Another cause of the general decline of stocks is pollution and
the Longford NEWS has learned that the European Commission is investigating
water quality in the river Shannon, between the section of the area
or Drumsna and Tarmonbarry.
The Directorate-General of Environment (an
equivalent of the Department of the Environment) has written to
Irish authorities seeking information on a number of points relating
to this part of the river.
They have also asked specific questions about a particular possible
source of pollution, which they name.
According to Geoff Cooper, results have been obtained from independent
and well known laboratories outlining what chemicals were found
in samples from the river he provided them. These show that essentially,
the Shannon is rapidly turning into a dump, with higher than recommended
levels of several chemicals such as nitrates and phosphates and
the presence of some that shouldn't be next nor near a river that
is used by so many people, like formaldehyde.
Another contributing factor to the decline
of fish stocks is the existence of an illegal fishing trade, and
local fishermen have spent the last two years gathering evidence
of this throughout the region, some of which the Longford NEWS has
seen.
Speaking to the Longford NEWS, Mr. Matt Nolan of the SRFB said he
didn't believe there was much illegal fishing going on, simply because
he didn't think people had any need to do so anymore.
"Often people see nets on the rivers and lakes and ring us up, thinking
there's illegal fishing going on, but they usually belong to some
of the fishermen who've been licensed by the ESB to fish for eel,"
he said.
A spokesperson for the ESB said that the company has granted 40
licences to fishermen, who in turn, sold 100 tonnes of eel a season,
back to the ESB.
That would suggest that each of the license holders are catching
2.5 tonnes of eels per season. If the average eel weighs about a
pound, it is necessary for each fisherman to catch in excess of
2000 eels in a season, which lasts three months. And
in the first blow in what looks like being a prolonged campaign,
a boycott of all waters is being proposed by the Irish Federation
of Pike Angling Clubs.
John Chambers, Chairman of that Federation told the NEWS why should
we pay to fish on waters where what I'm trying to catch are being
killed.
"Why should I pay to cast a line and catch a gill net?"

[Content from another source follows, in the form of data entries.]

Computed values

[revTPSS] tetragonal PbCaNb2O6 in P4/mmm, #123: density of states within about 0.2 eV of the Fermi level = 0.323 states/eV per atom
[r2SCAN] monoclinic SnMoSe4 in P2/m, #10: density of states within about 0.2 eV of the Fermi level = 0.496 states/eV per atom
[LDA] trigonal SnPtSe4 in P-3m1, #164, with the lattice vectors of VPtSe4: density of states within about 0.2 eV of the Fermi level = 0.211 states/eV per atom
[AM05] Heusler Ni2MnSb: density of states within about 0.2 eV of the Fermi level = 0.540 states/eV per atom, mean Fermi velocity = 4.555 10⁵ m/s, spin polarisation near the Fermi level = -10.76 %, largest spin moment on one atom = 3.468 μB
When Ba$_3$Ga$_5$ [P6$_3$/mmc] is calculated with r²SCAN+SOC, the density of states within about 0.4 eV of the Fermi energy is 0.406 states/eV per atom. When Au$_5$Cu$_3$ [Cmmm] is calculated with MS-PBEl, the density of states within about 0.4 eV of the Fermi energy is 0.301 states/eV per atom. We ran BEEF-vdW on Ag substituting for Ti (site 2 of 3) in Ti3WAl2C2 [P3m1] (1 in 12) and found that its density of states within about 0.4 eV of the Fermi energy is 0.470 states/eV per atom. When a Cu substitutional on Ir ($\mathrm{Cu_{Ir}}$) in tetragonal VIr (1 out of 16) is calculated with HSE06 (remark: doubtful: the cells may differ in a second way, such as a distortion that only some of them made, so their differences needn't come from the stated change), the density of states within about 0.4 eV of the Fermi energy is 0.562 states/eV per atom.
Computed values

When 4L-WS$_2$ in the AbA/BaB/AbA/BaB stacking configuration (bottom-up stacking notation, uppercase anions) is calculated with r²SCAN+rVV10 (remark: not checked against measurements), the binding energy per interface between layers is 22.62 meV Å⁻², the electrostatic potential difference (vacuum above minus vacuum below) is 0.0 mV and the vertical electric polarisation P_2D (upwards taken as positive) is 0.000 pC/m.
When an 8-layer stack of WSe2 in AbA BcB CaC AbA BcB CaC AbA BcB stacking (sites lettered from the bottom, anions in capitals) is calculated with r²SCAN+rVV10 (remark: not checked against measurements), the binding energy per interface between layers is 21.99 meV Å⁻².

Computed values

Within PBE0, In4AlP3As2 (space group Imm2) (on the lattice of Ga4AlP3As2) is found to have a calculated band gap of 2.15 eV.
Within HSE06+D3, BiZnPTe (space group R-3m) ((0001) biaxial strain, ε = -0.5%) is found to have a calculated band gap of 0.90 eV.
Within HSE, RuCo4Ni5 (space group P3m1) is found to have a calculated band gap of 0.00 eV.
Within r2SCAN+D3(BJ), mercuric selenide (space group Pnma) is found to have a calculated band gap of 1.18 eV. Experimentally, HgSe (F-43m) has a band gap of 0.0 eV (zero-gap material).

First-principles data

Compound & System & Method & Remark & Excess normal force per unit width per face along the 7.11 Å cell edge (positive in tension) [N/m] & Surface excess stress per side of the slab, at right angles to the 7.11 Å cell axis (negative if compressive) [N/m] & Excess shear stress abs(σ$_{12}$) per slab surface (axis 1 along the 7.11 Å lattice vector) [N/m] \\
\hline
unsupported (111) nanosheet comprising 3 cationic layers of orthorhombic Pca21-HfO$_{2}$ & polar axis c, with 4 × (O replaced by 2 F) on each face per 45 Å² cell, faces named by its polarization as cut & r2SCAN+rVV10 & not checked against measurements; the film left that phase as it relaxed, and what it became depends on the search & -1.23 & -0.01 & 0.05 \\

Calculated properties

With hybrid DFT (HSE06), we obtain for a Bi-on-Ga substitution (BiGa) in 3R-copper gallium oxide (25% Bi-doped) a computed largest spacing between adjacent energy levels near the Fermi level of 2.557 eV and a computed energy gap between occupied and unoccupied states of 2.557 eV. In the lab, undoped CuGaO2 (R-3m) shows a band gap of 2.55 eV (powder, optical absorption). Calculations on a Co-on-S substitution (CoS) (site 3 of 3) in titanium trisulfide in P2₁/m, No. 11 (1/24 substitution) with hybrid DFT (HSE06) yield a computed largest spacing between adjacent energy levels near the Fermi level of 0.562 eV, a computed energy gap between occupied and unoccupied states of 0.562 eV, a total spin moment per cell of 1 Bohr magnetons and a maximum local spin moment of 1.963 Bohr magnetons. Experimentally, undoped TiS3 (P21/m) has a band gap of 1.3 eV. Calculations on an O-on-F substitution (O_F) (next to 1 Ca and 2 V) in VCaF₄ in I4₁md, No. 109 (1/16 substitution) with RS-DDH yield a computed largest spacing between adjacent energy levels near the Fermi level of 3.014 eV, a computed energy gap between occupied and unoccupied states of 3.014 eV, a total spin moment per cell of 11 Bohr magnetons and a maximum local spin moment of 2.442 Bohr magnetons. With HISS, we obtain for a neutral S vacancy (3-fold site) in AlPS4 in C2/m (48-atom cell) a computed largest spacing between adjacent energy levels near the Fermi level of 3.192 eV and a computed energy gap between occupied and unoccupied states of 3.192 eV. With N12-SX, we obtain for a Zr-on-Ta substitution (ZrTa) in NbTaLi₂O₆ in R3, No. 146 (1/4 substitution) a computed largest spacing between adjacent energy levels near the Fermi level of 4.883 eV, a computed energy gap between occupied and unoccupied states of 0.000 eV, a total spin moment per cell of 1 Bohr magnetons and a maximum local spin moment of 0.128 Bohr magnetons. Calculations on a Mo-on-Mg substitution (MoMg) in magnesium peroxide in Pa3̄, No. 205 (1/16 substitution) with DFT (r2SCAN) yield a computed largest spacing between adjacent energy levels near the Fermi level of 1.479 eV and a computed energy gap between occupied and unoccupied states of 1.134 eV. When MgO2 (Pa-3) is measured, the optical gap is 4.41 eV (nanostructure, UV-Vis absorption). With hybrid DFT (HSE06), we obtain for an Ag-on-Cu substitution (AgCu) in CuYSTe in R3̄m, No. 166 (12.5% Ag-doped) a computed largest spacing between adjacent energy levels near the Fermi level of 2.009 eV and a computed energy gap between occupied and unoccupied states of 2.009 eV. Calculations on Ni4ZnO5 in C2/m with DFT (r2SCAN) (remark: not the ground state) yield a computed largest spacing between adjacent energy levels near the Fermi level of 1.334 eV and a computed energy gap between occupied and unoccupied states of 1.334 eV.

DFT results

(101) YZnAsO surface (space group P4/nmm), outermost layer As, subsurface ZnO, from the bulk band edges | r2SCAN | electron affinity 3.25 eV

According to r2SCAN+rVV10, Sr6P2NCl3 (C2/m, no. 12) has an electron mass (at 2° from [10−1]) of 0.49 m_e, an electron mass (at 3° from [101]) of 0.56 m_e and an electron mass (along b) of 0.62 m_e.
At the r²SCAN level, KLu(SO4)2 (R-3) shows an electron mass (in the ab plane) of 0.51 m_e and an electron mass (along c) of 0.53 m_e.
According to r2SCAN+rVV10, IrCs2O2Cl4 (I4/mmm, no. 139) has an electron mass (in the ab plane) of 10 m_e and an electron mass (along c) of 13 m_e.
According to r2SCAN+rVV10, C11H12F2N4O3 (P2_1, no. 4) has an electron mass (along b) of 3.5 m_e and an electron mass (along a) of 26 m_e.
According to r2SCAN+rVV10, yttrium iron bromide (Y7FeBr12) (P-1, no. 2) has an electron mass (at 5° from the normal to the ab plane) of 4.1 m_e, an electron mass (at 5° from b) of 6.1 m_e and an electron mass (at 7° from the normal to the bc plane) of 9.1 m_e.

He criticized the entire Lough Sheelin project saying: "There's
the same amount of pike in it now than there was thirty or forty
years ago, but the trout numbers have dropped.
"As a wild brown trout fishery, Lough Sheelin
is a dead duck. They've gotten millions of EU and public money,
but it's not working.
" He felt that it was mainly pollution that was killing off trout,
not pike.
Mr. Chambers explained that his members felt
very strong about this issue and were willing to boycott all of
the waters involved in protest at the fee.